Tuesday, September 15, 2009

Gamer

Man, it’s been two weeks since I’ve written a review, so bear with me I’m not on top of my game. To those wondering why I didn’t review anything last week, the answer is the choice to not review anything was my actual review (did I just blow your mind?). Now that I’m back doing real reviews, I’m given the task of reviewing Gamer, the latest from crazy s.o.b.’s Neveldine/Taylor, a movie that really doesn’t lend itself to reviews.

Gamer is basically a remake of Death Race or The Running Man or any other movie with the overused plot of death row inmates involved in some crazy killing game that allows them to eventually earn their freedom. This game is called Slayers, and in it, people have the ability to control the death row inmates (through mind control technology, of course) in a free-for all shootout. Is it a great plot? No, but I loved what N/T did with the first two Crank movies, and this plot seemed like the perfect vehicle for them to blow everything up on a large scale.

What I got instead was a slow, boring, poorly shot film that at times took itself way too seriously, which is a shame, because one of my favorite things about N/T is that they don’t take themselves seriously at all (or so I thought). Gamerfollows Kable (Gerard Butler) who you know is a bad-ass because he spells his name with a K. Butler delivers another very solid performance. The guy deserves to be an action star who does Clive Owen like roles, not Jason Statham roles. Michael C. Hall’s performance has not been received well and I really disagree with that. If you just his performance as compared to performances in real movies, then it’s not good. But if you judge it for being in a N/T movie, it was exactly what I wanted. It was deliciously over the top, with Hall just hamming up his southern accent the entire time. There’s a slew of other actors who were in the movie for about two seconds, which was really strange, but to me, the best of them was Milo Ventimiglia as Rick Rape. With a name like that, I really don’t have to explain the character.

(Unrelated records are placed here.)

| Formula | Space group | Functional | Splitting of the top two valence bands [eV] |
|---|---|---|---|
| Sr4N2S | #63 | r2SCAN | 0.00 |
| CuInZrSeS2 | Cmcm | r2SCAN | 0.00 |
| Sr2ZrSe4 | Pbam | r²SCAN+rVV10 | 0.29 |
| CdGa4Sb4S | #160 | r²SCAN+rVV10 | 0.00 |
| SrCaO2 | I41/amd | r2SCAN | 0.00 |
| C13H15NO4S | #4 | r²SCAN+rVV10 | 0.00 |
| Pr2ThS5 | #62 | r2SCAN | 0.00 |
| Y7Ta3O18 | #2 | r2SCAN | 0.04 |
| Ba3Sr2CaO6 | #12 | r2SCAN | 0.01 |
| Li5NBr2 | #71 | r2SCAN | 0.00 |
| C11H15N3O2 | #15 | r²SCAN+rVV10 | 0.20 |
| Cs3Cd2F7 | #139 | r2SCAN | 0.00 |
| K5Pb2F13 | C2/m | r2SCAN | 0.00 |
| C40H24F4N2O8Rh2 | #2 | r²SCAN+rVV10 | 0.08 |
| ordered BiOI0.5Cl0.5 | #99 | r²SCAN+rVV10 | 0.52 |
| ZnAl2Cl8 | #12 | r²SCAN+rVV10 | 0.00 |
| C10H22PPt | #2 | r²SCAN+rVV10 | 0.00 |
| Li2CeI6 | #162 | r²SCAN+rVV10 | 0.05 |
| Li2LaTcN4 | Pmn21 | r2SCAN | 0.00 |
| K3TmF6 | P21/c | r2SCAN | 0.00 |
| Lu2Pd2O7 | #227 | r2SCAN | 0.00 |
| TlHCO2 | #52 | r2SCAN | 0.21 |
| Ba4Pd3ThO12 | #166 | r2SCAN | 0.06 |
| H | #205 | r²SCAN+rVV10 | 0.00 |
Calculations on BiNi₂Re₂SbO₁₄ in No. 143 with r2SCAN+U+rVV10 yield a calculated density of 6.36 g/cm^3. Calculations on K2Ni3O7 in P-1 with PBEsol yield a calculated density of 4.10 g/cm^3 and an energy relative to competing phases of 31 meV atom⁻¹. Calculations on LaNi₂Ir₃ in No. 38 with r2SCAN yield a calculated density of 14.20 g/cm^3, an energy relative to competing phases of 89 meV atom⁻¹, a cohesive energy of the solid of 6.13 eV/atom and a DOS at E_F of 1.01 per eV per atom. With r2SCAN, we obtain for Hf₃PdGe₃ in No. 12 a calculated density of 11.51 g/cm^3, an energy relative to competing phases of 60 meV atom⁻¹, a cohesive energy of the solid of 5.68 eV/atom and a DOS at E_F of 0.36 per eV per atom. With r2SCAN, we obtain for CaYNiGa3 in P-4m2 a calculated density of 5.39 g/cm^3, an energy relative to competing phases of 14 meV atom⁻¹, a cohesive energy of the solid of 3.87 eV/atom and a DOS at E_F of 0.52 per eV per atom. With r2SCAN, we obtain for Ti12Tl5C8 in P-6m2 a calculated density of 8.00 g/cm^3, an energy relative to competing phases of 20 meV atom⁻¹, a cohesive energy of the solid of 5.86 eV/atom and a DOS at E_F of 0.31 per eV per atom. With r2SCAN+rVV10, we obtain for Ca₂CuH₅ in No. 40 a calculated density of 2.72 g/cm^3, an energy relative to competing phases of -3 meV atom⁻¹ and a cohesive energy of the solid of 3.06 eV/atom. With r2SCAN+U+rVV10, we obtain for Na₇Fe₉O₁₈ in No. 2 a calculated density of 4.21 g/cm^3 and an energy relative to competing phases of 43 meV atom⁻¹.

I still maintain that the framework to an awesome action movie was there. There are three slayer sequences, which should have ranked in the most ridiculous things I’ve ever seen, but instead rank in the most boring action set pieces I’ve ever seen. They’re not shot well, and there is never any sense of tension or conflict, which I wouldn’t mind, if they had been out of control, which they weren’t. This may sound strange, but the violence just wasn’t gratuitous enough for me. Whenever there was violence, especially in the beginning, it was connected to slayers, and therefore part of the plot. Never did we get a scene where I thought, “that action doesn’t need to be here” or “that violence is too much” and the problem is I wanted to think that.

My biggest gripe with the movie was that it tries for serious themes and emotions, and that’s just not something that N/T can do, or something that people want from a N/T movie. There were aspects of the movie that were super weird (namely an entire section of the movie known as “society”) and they were awesome. It was exactly what I wanted out of the movie. The aforementioned Rick Rape could have been classic if the movie around him wasn’t so mundane. I even bought into the song and dance sequence that proceeds the climax (a climax which really sucked, I might add), and no one else in the world seemed to have liked that.

As much as I went to the theater wanting to love this movie, I can’t even go as far as to recommend anyone see it. Gamer promises us action and uber-weirdness but delivers us boring set pieces and just basic weirdness. The morale of the story is, don’t ever see anything Ludacris is in (Luda!). That rule never fails.